Dive Brief:
- The highest tariffs since the 1930s pose a heavy drag on the economy and will slow gross domestic product growth to 1.6% this year, the Conference Board said Thursday, noting that its Leading Economic Index fell more in August than any month since April.
- Import taxes undermined economic growth beginning in the first half of this year and will persist as an impediment into the first half of 2026, the Conference Board said. Declines in new orders at manufacturers, building permits for houses, weekly hours worked in manufacturing and consumer expectations for business conditions all pushed down the index and signal weaker GDP growth ahead, the Conference Board said.
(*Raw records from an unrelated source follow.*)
Computed values

1. Ca2PN3(010) surface in #64: DFT (r2SCAN) E_surf 0.9 J m⁻²
2. Ni4YSi(110) surface in #65: the study of adsorption in the RPA (on RPBE's orbitals and structures) RPA energy of atop CO relative to its most stable non-atop site -0.04 eV
3. Hg2CdSeS2 in I-4m2: r²SCAN+rVV10 bulk modulus 58 GPa
4. Zr2N2Se in #194: DFT (r2SCAN) modulus of elasticity in shear 76 GPa, Young's modulus E 197 GPa
5. RaF2 in #225: the study of doping limits (r²SCAN, against HSE06's band edges) E_CBM − E_pin for n-type doping -0.02 eV, p-type pinning energy relative to the VBM 0.33 eV
6. BaKAsO4 in #62: DFT (r2SCAN) enthalpy of formation -2.3 eV per atom
7. Mo2RuP in C2/m: DFT (r2SCAN) V/N 14 Å³/atom
8. Ag16Be8HfSi7Te32 in I-4: HSEsol V/N 27 Å³/atom
9. Ga31MoSb24As8 in #8: r²SCAN+rVV10 modulus of elasticity in shear 33 GPa, Young's modulus E 82 GPa
10. ScBiSe3 in #62: G₀W₀@r²SCAN (with r²SCAN's spin-orbit coupling added) calculated spin-orbit-corrected G0W0 minimum direct gap 1.54 eV, lowest direct bandgap relative to the fundamental bandgap (one-shot GW with spin-orbit interaction) 0.06 eV
11. Zn2Si2SbAs3 in C2: DFT (r2SCAN) crystal density 4.84 g/cm³, energy above the lowest-energy combination of other phases 32 meV atom⁻¹, crystal binding energy relative to isolated atoms 3.12 eV per atom
12. TeSe2 in #5: r²SCAN+rVV10 modulus of elasticity in shear 13 GPa, Young's modulus E 34 GPa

Q: What does r2SCAN+rVV10 give for CF2 adsorbed on bare Rh(111) (coverage 1.01 per nm², intact)?
A: The closest bonding distance of adsorbate C to surface Rh is 2.01 Å and the largest change in d(C–F) from the free to the adsorbed molecule is 0.053 Å.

DFT results

Calculations on the gas-phase reaction AsEt3 + H2O → AsEt2(OH) + C2H6 with ωB97M-V//PBE0-D3(BJ) (remark: not checked against measurements; the barrier from the reactants' complex may be much higher) yield a one-step activation enthalpy at 298 K relative to the separated reactants of 259.7 kJ mol⁻¹, a one-step Gibbs free energy barrier at 298 K and 1 bar relative to the separated reactants of 303 kJ mol⁻¹, a one-step Gibbs free energy barrier at 500 K and 1 bar relative to the separated reactants of 332 kJ mol⁻¹ and a one-step Gibbs free energy barrier at 700 K and 1 bar relative to the separated reactants of 360 kJ mol⁻¹. Calculations on the gas-phase reaction IrHF4 → IrF3 + HF with ωB97M(2)//PBE0-D3(BJ) (remark: not checked against measurements; spin-orbit coupling is treated only roughly; a ground state's spin is unsure) yield an enthalpy of activation, ΔH‡, at T = 298 K for one step of 64.8 kJ mol⁻¹. With PBE0-D3(BJ)//ωB97M-V, we obtain for the gas-phase reaction Ti(nBu)(NMe2)3 → TiH(NMe2)3 + C4H8 (C4H8: 1-butene) (remark: not checked against measurements) an enthalpy of activation, ΔH‡, at T = 298 K for one step of 152.5 kJ mol⁻¹. Calculations on the gas-phase reaction RuCpEt(CO)2 + H2O → RuCp(OH)(CO)2 + C2H6 with PBE0-D3(BJ) (remark: not checked against measurements; the barrier from the reactants' complex may be much higher) yield a one-step activation enthalpy at 298 K relative to the separated reactants of 205.1 kJ mol⁻¹ and a single-step activation entropy from isolated reactants at T = 298 K, p = 1 bar of -148 J/(mol K). Calculations on the gas-phase reaction Si2H6 + H2O → SiH3(OH) + SiH4 with CCSD(T)//PBE0-D3(BJ) (remark: not checked against measurements; the barrier from the reactants' complex may be much higher) yield a one-step activation enthalpy at 298 K relative to the separated reactants of 172.0 kJ mol⁻¹. Calculations on the gas-phase reaction SiCl3(CH2CH2CH3) + SiH(OSiH3)3 → SiHCl2(CH2CH2CH3) + SiCl(OSiH3)3 (second reactant: a molecular model of a hydride; surface modeled: silica) with ωB97M-V//ωB97X-D3(BJ) (remark: not checked against measurements) yield an activation enthalpy at 298 K relative to the separated reactants on the singlet surface of 164.8 kJ mol⁻¹. Calculations on the gas-phase reaction Ir(EtCp)(CO)2 + H2 → IrH(CO)2 + EtCpH with ωB97M-V//PBE0-D3(BJ) (remark: not checked against measurements; the saddle lies below the separated products; oxidative addition wasn't searched) yield a one-step activation enthalpy at 298 K relative to the separated reactants of 163.7 kJ mol⁻¹, a one-step Gibbs free energy barrier at 298 K and 1 bar relative to the separated reactants of 199 kJ mol⁻¹, a one-step Gibbs free energy barrier at 500 K and 1 bar relative to the separated reactants of 224 kJ mol⁻¹ and a one-step Gibbs free energy barrier at 700 K and 1 bar relative to the separated reactants of 250 kJ mol⁻¹. With ωB97M(2)//PBE0-D3(BJ), we obtain for the gas-phase reaction Al(CH3CH(CH2)CH3)2(CH3) → AlH(CH3CH(CH2)CH3)(CH3) + CH3C(CH2)CH3 (remark: the same calculation in ωB97M-V missed its lab check on main-group barriers) a ΔH‡ at 298 K for one step of 108.7 kJ mol⁻¹. With PW6B95-D3(BJ)//ωB97X-D3(BJ), we obtain for the gas-phase protolysis Cu(acac)2 + N2H4 → Cu(NH2NH)(acac) + Hacac (Hacac: acetylacetone (enol), acac: acetylacetonate) (remark: the same calculation in ωB97M-V missed its lab check on activation energies; the saddle lies below the separated products) an enthalpy barrier at 298 K with respect to the free reactants on the doublet potential energy surface of 52.3 kJ mol⁻¹. With CCSD(T)//ωB97M-V, we obtain for the gas-phase reaction Y(NEtMe)3 + H2O → Y(NEtMe)2(OH) + HNEtMe (remark: not checked against measurements; the saddle lies below the separated products; the reactants first form a complex; the barrier from the reactants' complex may be much higher) a one-step activation enthalpy at 298 K relative to the separated reactants of -89.8 kJ mol⁻¹. With r2SCAN-D4//ωB97X-D3(BJ), we obtain for gas-phase protolytic ligand exchange between WF6 and (CH3)2NNH2 forming W(CH3N(CH3)NH)F5 and HF (remark: the same calculation in ωB97M-V missed its lab check on activation energies) an activation enthalpy at 298 K relative to the separated reactants on the singlet surface of 52.0 kJ mol⁻¹. Calculations on the gas-phase reaction Si(nPr)(OMe)3 → SiH(nPr)(OMe)2 + HCHO with CCSD(T)//PBE0-D3(BJ) (remark: not checked against measurements) yield an enthalpy of activation, ΔH‡, at T = 298 K for one step of 308.7 kJ mol⁻¹. With ωB97M-V//ωB97X-D3(BJ), we obtain for the insertion channel of the gas-phase SiCl2 + SiH2Cl2 reaction leading to SiH2ClSiCl3 (remark: this method missed its lab check on activation energies) an activation enthalpy at 298 K relative to the separated reactants on the singlet surface of 46.2 kJ mol⁻¹. With CCSD(T)//PBE0-D3(BJ), we obtain for the gas-phase reaction cyclo[C(CH3)CH2CH2CH2CH] → cyclo[C(CH3)CHCH2CHCH] + H2 (remark: the same calculation in ωB97M-V missed its lab check on main-group barriers) a ΔH‡ at 298 K for one step of 247.8 kJ mol⁻¹. With ωB97M-V//PBE0-D3(BJ), we obtain for the gas-phase reaction SiMeCl3 + NH3 → SiCl3(NH2) + CH4 (remark: not checked against measurements; the barrier from the reactants' complex may be much higher) a one-step activation enthalpy at 298 K relative to the separated reactants of 205.6 kJ mol⁻¹, a one-step Gibbs free energy barrier at 298 K and 1 bar relative to the separated reactants of 249 kJ mol⁻¹, a one-step Gibbs free energy barrier at 500 K and 1 bar relative to the separated reactants of 280 kJ mol⁻¹ and a one-step Gibbs free energy barrier at 700 K and 1 bar relative to the separated reactants of 311 kJ mol⁻¹. Calculations on the gas-phase ligand exchange Ni(CH2CHCH2)Cp + SiH2Cl2 → NiCpCl + SiH2ClCH2CHCH2 with ωB97M-V//ωB97X-D3(BJ) (remark: not checked against measurements; spin-contaminated; part of the path wasn't followed, so the barrier may be higher) yield an activation enthalpy at 298 K relative to the separated reactants on the singlet surface of 98.7 kJ mol⁻¹. With ωB97M-V//PBE0-D3(BJ), we obtain for the gas-phase reaction MoCl4(NCMe)2 + H2 → MoHCl3(NCMe)2 + HCl (NCMe: acetonitrile) (remark: not checked against measurements; oxidative addition wasn't searched) a one-step activation enthalpy at 298 K relative to the separated reactants of 132.7 kJ mol⁻¹, a one-step Gibbs free energy barrier at 298 K and 1 bar relative to the separated reactants of 167 kJ mol⁻¹, a one-step Gibbs free energy barrier at 500 K and 1 bar relative to the separated reactants of 192 kJ mol⁻¹ and a one-step Gibbs free energy barrier at 700 K and 1 bar relative to the separated reactants of 218 kJ mol⁻¹. Calculations on the gas-phase reaction Sn(NEt2)2 → SnH(NEt2) + EtN=CHMe with r2SCAN-D4//PBE0-D3(BJ) (remark: not checked against measurements) yield an enthalpy of activation, ΔH‡, at T = 298 K for one step of 106.0 kJ mol⁻¹. Calculations on the gas-phase reaction Ta(NtBu)H(NEtMe)2 → Ta(NtBu)(NEtMe) + HNEtMe with ωB97M(2)//PBE0-D3(BJ) (remark: not checked against measurements; the saddle lies below the separated products) yield an enthalpy of activation, ΔH‡, at T = 298 K for one step of 238.5 kJ mol⁻¹. Calculations on the gas-phase reaction Ta(NtBu)(NMe2)3 + H2O → Ta(NtBu)(NMe2)2(OH) + HNMe2 with r2SCAN-D4//PBE0-D3(BJ) (remark: not checked against measurements; the reactants first form a complex; the barrier from the reactants' complex may be much higher) yield a one-step activation enthalpy at 298 K relative to the separated reactants of -18.5 kJ mol⁻¹. Calculations on the gas-phase reaction Ru(allyl)2(CO)2 + NH3 → Ru(allyl)(NH2)(CO)2 + propene with ωB97M(2)//PBE0-D3(BJ) (remark: not checked against measurements; the saddle lies below the separated products; the barrier from the reactants' complex may be much higher) yield a one-step activation enthalpy at 298 K relative to the separated reactants of 77.5 kJ mol⁻¹. With PW6B95-D3(BJ)//ωB97X-D3(BJ), we obtain for the gas-phase reaction MoO2Br2 + SiCl(OSiH3)3 → MoO2BrCl + SiBr(OSiH3)3 (second reactant: a molecular model of a chloride; surface modeled: silica) (remark: not checked against measurements) an activation enthalpy at 298 K relative to the separated reactants on the singlet surface of 94.0 kJ mol⁻¹. With PBE0-D3(BJ), we obtain for the gas-phase reaction Al(CH3CH(CH2)CH3)2Br → AlH(CH3CH(CH2)CH3)Br + CH3C(CH2)CH3 (remark: the same calculation in ωB97M-V missed its lab check on main-group barriers; the saddle lies below the separated products) a ΔH‡ at 298 K for one step of 103.2 kJ mol⁻¹ and a S(TS) − S(reactants) at 298 K and 1 bar, single step of -14 J/(mol K). With CCSD(T)//PBE0-D3(BJ), we obtain for the gas-phase reaction VEt4 + NH3 → VEt3(NH2) + C2H6 (remark: not checked against measurements; the barrier from the reactants' complex may be much higher) a one-step activation enthalpy at 298 K relative to the separated reactants of 62.8 kJ mol⁻¹.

formula, space group, theory, remark, mixing energy relative to ScSeO3F and LuSeO3F in the P21/m structure [meV per atom]
F2 Lu1 O6 Sc1 Se2, Pm, HSE06, doubtful: the cell and its end members may not have kept one structure, 13.67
HSE06 hybrid DFT run on Ir4Zn5 (space group I4/mmm) finished: theoretical E_gap = 0.0 eV
DFT (PBEsol) run on ZrPS (space group P4/nmm), (100) surface, 8.9 Å film finished: surface energy = 1.3 J/m²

- “A major driver of this slowdown has been tariffs,”Justyna Zabinska-La Monica, senior manager for business cycle indicators at the Conference Board, said in a statement. “Labor market developments also weighed on the index with an increase in unemployment claims,” she said.
Dive Insight:
Federal Reserve Chair Jerome Powell on Wednesday flagged the softening labor market after policymakers trimmed the benchmark interest rate by a quarter point to a range between 4% and 4.25%. Citing weakness in the job market, they forecast two more quarter-point cuts this year.
“Payroll job gains have slowed significantly to a pace of just 29,000 per month over the past three months,” Powell said at a press conference after the Fed policy decision.
“Labor demand has softened and the recent pace of job creation appears to be running below the ‘breakeven’ rate needed to hold the unemployment rate constant,” he said.
“In this less dynamic and somewhat softer labor market, the downside risks to employment appear to have risen,” Powell said.
While warning of risks to jobs, Fed officials in a median projection estimated that they will reduce the federal funds rate to 3.6% by the end of 2025, or 0.3 percentage point lower than their June projection.
Like the Conference Board, central bank officials predict GDP will increase 1.6% this year. They see unemployment rising from 4.3% to 4.5% by the end of this year before easing to 4.4% next year and 4.3% in 2027.
The Fed’s preferred measure of inflation — the personal consumption expenditures price index minus volatile food and energy prices — will likely fall from 3.1% this year to 2.6% next year and 2.1% in 2027, before hitting the central bank’s 2% target in 2028.
Unlike the Conference Board, Powell did not identify tariffs as a drag on growth. Yet he warned that import taxes may prove to be more than just a temporary spur to inflation.
“Higher tariffs have begun to push up prices in some categories of goods, but their overall effects on economic activity and inflation remain to be seen,” Powell said.
“A reasonable base case is that the effects on inflation will be relatively short-lived — a one-time shift in the price level,” he said. “But it is also possible that the inflationary effects could instead be more persistent, and that is a risk to be assessed and managed.”
Noting that GDP growth is headed for “a substantial slowdown from 2.8% in 2024,” Zabinska-La Monica said tariffs “will continue to be a drag on GDP growth in the second half of this year and” during the second half of 2026.
The LEI declined 0.5%, more than forecast, to 98.4 last month after increasing 0.1% in July, the Conference Board said.
The index aggregates 10 components, including average weekly initial claims for unemployment insurance, the Standard & Poor’s 500 stock index and an index of the cost of credit. It is designed to signal turning points in the business cycle about seven months in advance.